Netflix Still Represents Dominant 33% Share of Peak Downstream Bandwidth, According to Sandvine
Fueled by Netflix and other real-time streaming media, North American Internet users more than doubled the amount of monthly data they consume over wireline networks in the last year -- to the equivalent of 81 hours of video per month, according to a new report.
Mean monthly data usage of fixed-line broadband subscribers in the region increased by 122% from the second half of 2011 to the same period this year, from 23 Gigabytes to 51 GB, according to a report by bandwidth-management equipment vendor Sandvine.
In addition, median average monthly data usage among North America wireline broadband subs grew 190%, from 5.8 GB in the second half of 2011 to 16.8 GB in the same period this year.
“Real-time entertainment continues to soar,” Sandvine CEO Dave Caputo said. “Since 2009, on-demand entertainment [has] consumed more bandwidth than ‘experience later’ bulk transfers, and we project that trend to continue.”
In the U.S., Sandvine projects data traffic will jump about tenfold between 2012 and 2017, when nearly 500 Exabytes (500 billion Gigabytes) per year will traverse wireline networks.
Today Netflix’s over-the-top video service continues to consume a dominant chunk of North American wireline networks, accounting for 33.0% of downstream traffic during peak periods (9 p.m. to 12 a.m.). That’s consistent with usage levels Sandvine measured in the second half of 2011 and the first half of this year.
But while Netflix’s share of traffic has not changed, the growth in total data consumption means that Netflix is continuing to increase the number of bytes it delivers each month.

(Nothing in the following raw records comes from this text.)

Simulation summary

1. As1 Cl1 Mg1 Zn1 [P3m1]: DFT (PBEsol) E_form -0.49 eV/atom
2. PbFI [P4/nmm]: DFT (PBE) (remark: doubtful) reciprocal of the direction-averaged inverse hole effective mass 0.827 mₑ
3. O4 Si1 Sn1 [P21], uniaxially strained by +1.5% along [001]: DFT (PBE) average volume per atom 18.6 Å³/atom
4. As4 Ge3 [P31c]: DFT (PBEsol) average volume per atom 24.3 Å³/atom
5. Ge1 Si1 Sn1 [Cm]: B3LYP computed E_gap 0.89 eV
6. Ga1 Mn2 N1 Ni1 [P4/mmm]: BLYP magnetic moment 0.81 μB/atom
7. Cr1 F12 Hf1 Zr2 [R-3m]: PET-OMat-S (machine-learned potential) wavenumber of the lowest-lying optical phonon at the Brillouin zone centre (negative if imaginary) -98.73 cm⁻¹
8. alpha-quartz SiO2 [P3221], (0001) plane strained biaxially by +1%: PET-OMAD-S (machine-learned potential) wavenumber of the lowest-lying optical phonon at the Brillouin zone centre (negative if imaginary) 118.6 cm⁻¹
9. cubic LaAlO3 [Pm-3m], (001) plane strained biaxially by -2%: PET-MAD-S 1.6 (machine-learned potential) (remark: without LO-TO splitting) ω_max(Γ) 730 cm⁻¹
10. Ge1 N2 O1 Si1 [Cm]: DFT (PBEsol) (remark: doubtful) minimum distance from Ge to its nearest neighbors 1.769 angstrom
11. Pb3 S2 Se2 Sn1, ultrathin sheet: DFT (PBEsol) E_form -0.45 eV/atom
12. InGaAlP3 [P63mc]: DFT (PBEsol) reciprocal of the direction-averaged inverse hole effective mass 0.288 mₑ, polycrystalline shear modulus in the Voigt-Reuss-Hill approximation 40.87 GPa, polycrystalline Young's modulus (Hill) 104.3 GPa, C11 136.1 GPa, C12 53.11 GPa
HSE06-D3(BJ)//r2SCAN+rVV10 gives the reaction Al* + 3 F* + HNMe2(g) → AlF2(NMe2)(g) + HF(g) at the added Al atom (originally bonded to 5 F) on α-AlF3(01-12) with one added AlF3 unit (1.92 nm² cell) (remark: r2SCAN+rVV10 missed its lab check on which materials etch) an overall energy of reaction per atom etched of 4.02 eV.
DFT results

At the DFT-r2SCAN level, Zn2Ga2Sn2Bi5Sb in No. 5 shows a formation energy of 0.02 eV/atom. At the rVV10 level, HfZrPtSe6 in P3m1 (+1.12% shear strain between [11-20] and [1-100]) shows a lowest optical phonon at the zone centre (negative if imaginary) of 20.19 cm⁻¹. At the MACE-MPA-0 (machine-learned potential) level, BaMgAgBi in F-43m (remark: without LO-TO splitting) shows a highest zone-center phonon frequency of 120 cm-1. At the rSCAN level, RbSrBi intermetallic in No. 129 shows a formation energy of -0.85 eV/atom. At the DFT-PBEsol level, ordered Cd0.8Mg0.2Se in No. 119 shows a mean electron effective mass of 0.08 m_e. At the vdW-DF3-opt2 level, Pt2IrAg intermetallic in No. 47 shows a volume of 15.4 Å³/atom. At the r2SCAN+D3(BJ) level, As4O2SeS3 in No. 1 shows a formation energy of -0.51 eV/atom. At the DSH level, the lead zinc iodide Pb2ZnI6 in No. 162 shows a calculated smallest direct gap of 3.691 eV.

Crystal & Symmetry & Method & Mean Bader effective charge Q$_{B}$ of Ba [e] & Mean Bader effective charge Q$_{B}$ of Mn [e] & Mean Bader effective charge Q$_{B}$ of Zr [e] & Mean Bader effective charge Q$_{B}$ of Te [e] \\
\hline
Ba$_{2}$MnZrTe$_{5}$ & No. 36 & r2SCAN+rVV10 & 1.40 & 0.91 & 1.83 & -1.11 \\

Calculated properties

GaCr2TaO8 [Cmmm] by r²SCAN → maximum local magnetic moment 1.83 μB, μ_0M_s 0.38 T, magnitude of the spin polarization at the Fermi level 100 %, energetic preference for ferromagnetism over the lowest-lying alternative ordering 20 meV per magnetic atom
Calculations on Bi$_2$ZnTiO$_6$ (bismuth zinc titanate) [R3] with DFT (r2SCAN) yield a computed least direct gap of 3.26 eV.
Calculations on Cd2 Hg1 S3 [P3m1] with hybrid DFT (HSE06) yield a computed least direct gap of 1.45 eV.
Calculations on Ba2 La1 Nb1 O6 [C2/m] with hybrid DFT (HSE06) yield a computed least direct gap of 4.72 eV and a density of 6.23 g/cm³.
Calculations on Na2Sr2PbO5 [C2/m] with hybrid DFT (HSE06) yield a computed least direct gap of 2.85 eV.
Calculations on Ag1 Li1 S1 [Cmcm] with vdW-DF-cx yield a computed least direct gap of 2.14 eV.
With hybrid DFT (HSE06), we obtain for Cl4 O3 Ta2 [Pnma] a computed least direct gap of 4.15 eV.
Calculations on Ba1 Ge2 O6 Sr1 [C2/c] with hybrid DFT (HSE06) yield a computed least direct gap of 5.09 eV.
Calculations on F2 Ge1 I1 K1 [P2$_1$/m] with hybrid DFT (HSE06) yield a computed least direct gap of 3.99 eV.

Simulation summary

Calculations on BaCuCrTe3(010) [P21/m] (film thickness 4.2 Å) with r²SCAN yield an ionization potential (IP) of 4.71 eV.
With PBEsol, we obtain for Ba2Au2Sn(100) [Immm] (film thickness 4.8 Å) an ionization potential (IP) of 2.71 eV.
With r²SCAN, we obtain for a freestanding sheet of Ge2SeTe (remark: doubtful) an ionization potential (IP) of 4.14 eV.
With PBEsol+D3(BJ), we obtain for Cu2InAlTe4(100) [I-4] (film thickness 9.1 Å) an ionization potential (IP) of 4.67 eV.
With LDA, we obtain for α-sodium metathioantimonite(001) (film thickness 11.3 Å) an ionization potential (IP) of 5.00 eV.
Calculations on the (001) surface of RaAg2SiSe4 [I222] (8.4 Å film) with r²SCAN yield an ionization potential (IP) of 5.18 eV.
Calculations on K4InBr5(001) [I4/m] (film thickness 6.5 Å) with PBEsol yield an ionization potential (IP) of 5.02 eV.
Calculations on Sn2GeSe3(11-20) [P3m1] (film thickness 4.1 Å) with HISS yield an ionization potential (IP) of 5.37 eV.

Q: What does r2SCAN meta-GGA give for tetragonal AgAlSiTe₄ [No. 82]?
A: The ΔEf is -0.30 eV atom⁻¹.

Calculated properties

the reaction Ru(PhEt)(chd)(g) + 16 N2O(g) → Ru(s) + C6H6(g) + 8 CO2(g) + 6 H2(g) + 16 N2(g) (PhEt: ethylbenzene, chd: 1,3-cyclohexadiene) was studied in ωB97M-V with measured sublimation enthalpies (remark: this method missed its lab check), where its ΔHr at 298 K equals -48.21 eV.
the reaction MoF6(g) + 2 (CH3)3CNH2(g) → Mo(s) + 2 CH3C(CH2)CH3(g) + N2(g) + 6 HF(g) was studied in ωB97M-V with measured sublimation enthalpies (remark: this method missed its lab check), where its ΔHr at 298 K equals 1.83 eV.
Computed values

1. BrOsTh (space group P4/nmm): r2SCAN+rVV10 volume 25 Å³ per atom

## Pd7SnBi2P2 (I4/mmm), 119Sn Mössbauer spectrum
r2SCAN results
isomer shift against CaSnO3 or SnO2 (Sn): 1.70 mm/s
quadrupole splitting (Sn): -0.29 mm/s
field gradient Vzz (Sn): 3.47 ×10²¹ V/m²
field gradient's asymmetry (Sn): 0.00

## trigonal Rb₂Sn₂Ge₂O₇ (P3̄m1)
r2SCAN results
theoretical least direct gap: 3.51 eV
theoretical band gap with spin-orbit coupling: 3.00 eV

## tetragonal VZnGa (P4/nmm)
r2SCAN results
interband ε2 (3 eV): 26
interband ε2 (5 eV): 9.2

## orthorhombic BaPt₂B (Ima2)
r2SCAN results
permittivity at 633 nm (ε1): -1.7
permittivity at 633 nm (ε2): 15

Within PBEsol, the band of the Ge-H stretch of GeH bonded to Ge and two Si (2 modes per cell) at the reacting site before the step H* + H* → H2(g) (at the two atoms of one dimer (Ge-H and Ge-H)) on otherwise bare Si(001)-2×1 (lateral cell size 2.4 nm²) (remark: not checked against measurements; rough, from few k-points) is found to have an in-plane infrared intensity I_x + I_y per cell of 78 km/mol.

{"compound": "tin platinum sulfide (SnPt2S6)", "system": "sheet", "method": "WC", "electron affinity χ [eV]": 4.48}
{"compound": "SnSSe", "system": "sheet, ε_biax = +2.4% in plane", "method": "r²SCAN", "remark": "doubtful", "electron affinity χ [eV]": 5.19}
{"compound": "Hf2SnS3Se3", "system": "sheet, ε_biax = -1.5% in plane", "method": "r²SCAN", "electron affinity χ [eV]": 5.39}
{"compound": "Bi2Al2As3I3", "system": "sheet", "method": "rVV10", "remark": "doubtful", "electron affinity χ [eV]": 4.35}
{"compound": "tungsten molybdenum telluride (WMoTe4)", "system": "sheet", "method": "r²SCAN", "electron affinity χ [eV]": 3.84}
{"compound": "Zr2Se3S", "system": "sheet, -1.5% biaxial strain in its plane", "method": "MS2", "electron affinity χ [eV]": 5.27}
{"compound": "AlNbAs2Br2", "system": "sheet", "method": "GGA-PBEsol", "remark": "doubtful", "electron affinity χ [eV]": 4.92}
{"compound": "germanium(II) telluride (GeTe)", "system": "sheet, ε_biax = +2% in plane", "method": "GGA-PBEsol", "electron affinity χ [eV]": 3.51}
{"compound": "NiClI", "system": "sheet, ε_biax = +1% in plane", "method": "LDA+U", "remark": "doubtful", "electron affinity χ [eV]": 5.54}
{"compound": "dithallium selenide (Tl2Se)", "system": "sheet", "method": "LDA", "electron affinity χ [eV]": 3.50}
{"compound": "PbSe", "system": "sheet, on the lattice of SnSe", "method": "r²SCAN", "electron affinity χ [eV]": 2.77}
{"compound": "In2SeS", "system": "sheet, ε_biax = +3% in plane", "method": "GGA-PBE", "remark": "doubtful", "electron affinity χ [eV]": 5.11}
{"compound": "gallium monosulfide (GaS)", "system": "sheet, ε_biax = +1.2% in plane", "method": "LDA", "electron affinity χ [eV]": 3.77}
{"compound": "SnGeS2Se2", "system": "sheet", "method": "HSE", "remark": "doubtful", "electron affinity χ [eV]": 5.18}
{"compound": "HfSnS2Se2", "system": "sheet, -2% in-plane uniaxial strain perpendicular to the shortest lattice vector", "method": "r²SCAN", "remark": "doubtful", "electron affinity χ [eV]": 6.15}
{"compound": "Al2SeS", "system": "sheet, ε_biax = +3% in plane", "method": "HSE06@PBE", "remark": "doubtful", "electron affinity χ [eV]": 3.74}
First-principles data

Ni₂TiGe₂ (I4/mmm) by r2SCAN-L (remark: doubtful: it includes the strain energy of another functional's geometry) → heat of formation -0.3 eV atom⁻¹
TaP (I4₁md) by RPA@r2SCAN → heat of formation -1.0 eV atom⁻¹
AgCuAs₂S₂ (P2₁/c), superlattice, 2/2 stacking by PET-OMAD-S (machine-learned potential) → heat of formation -0.1 eV atom⁻¹
CrNi4 (I4/m) by r²SCAN (remark: doubtful: a missing or small moment may come from starting with too little spin, or none) → heat of formation 0.1 eV atom⁻¹
Cd₂Pd₃Ni₃ (P6̄m2), superlattice, 1/1 stacking by GGA-PBEsol → heat of formation 0.0 eV atom⁻¹
Sn₂Cu₂Ca (C2/m) by GGA-PBEsol → heat of formation -0.4 eV atom⁻¹
PtTe (P63/mmc) by rev-vdW-DF2 (remark: doubtful: it includes the strain energy of another functional's geometry) → heat of formation 0.0 eV atom⁻¹
Ag₄Au₂PtNi (Pm), superlattice, 1/1 stacking by r2SCAN+rVV10 (remark: doubtful: it includes the strain energy of another functional's geometry) → heat of formation 0.0 eV atom⁻¹
Ni₂Co₂Fe (P4/m), superlattice, 1/1 stacking by MACE-MPA-0 (machine-learned potential) → heat of formation 0.0 eV atom⁻¹
PtRuV₂ (Pmmm), superlattice, 4/4 stacking by vdW-DF-cx (remark: doubtful: it includes the strain energy of another functional's geometry) → heat of formation -0.3 eV atom⁻¹
Sn₂Pd₅Ag₅ (Pmma), superlattice, 2/2 stacking by GGA-PBEsol → heat of formation -0.2 eV atom⁻¹
InScTe₂ (P6̄m2), superlattice, 2/2 stacking by optPBE-vdW → heat of formation -0.8 eV atom⁻¹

Other video services on North American fixed networks are relatively tiny, with Amazon.com’s video services accounting for 1.8% of peak-period downstream traffic, followed by Hulu at 1.4% and HBO Go at 0.5%. Over all, real-time entertainment traffic is responsible for 65% of downstream data consumption.
This summer, NBCUniversal’s streaming video for the 2012 London Olympic Games accounted for between 8% and 12% of network traffic each day in the U.S., according to Sandvine.
“While this is a significant amount of traffic, one key consideration to keep in mind is that because of the difference in time zones, most of the streaming occurred outside the traditional peak hours,” the company said in the report. Sandvine predicts that the 2014 World Cup will be the most-streamed event in Internet history.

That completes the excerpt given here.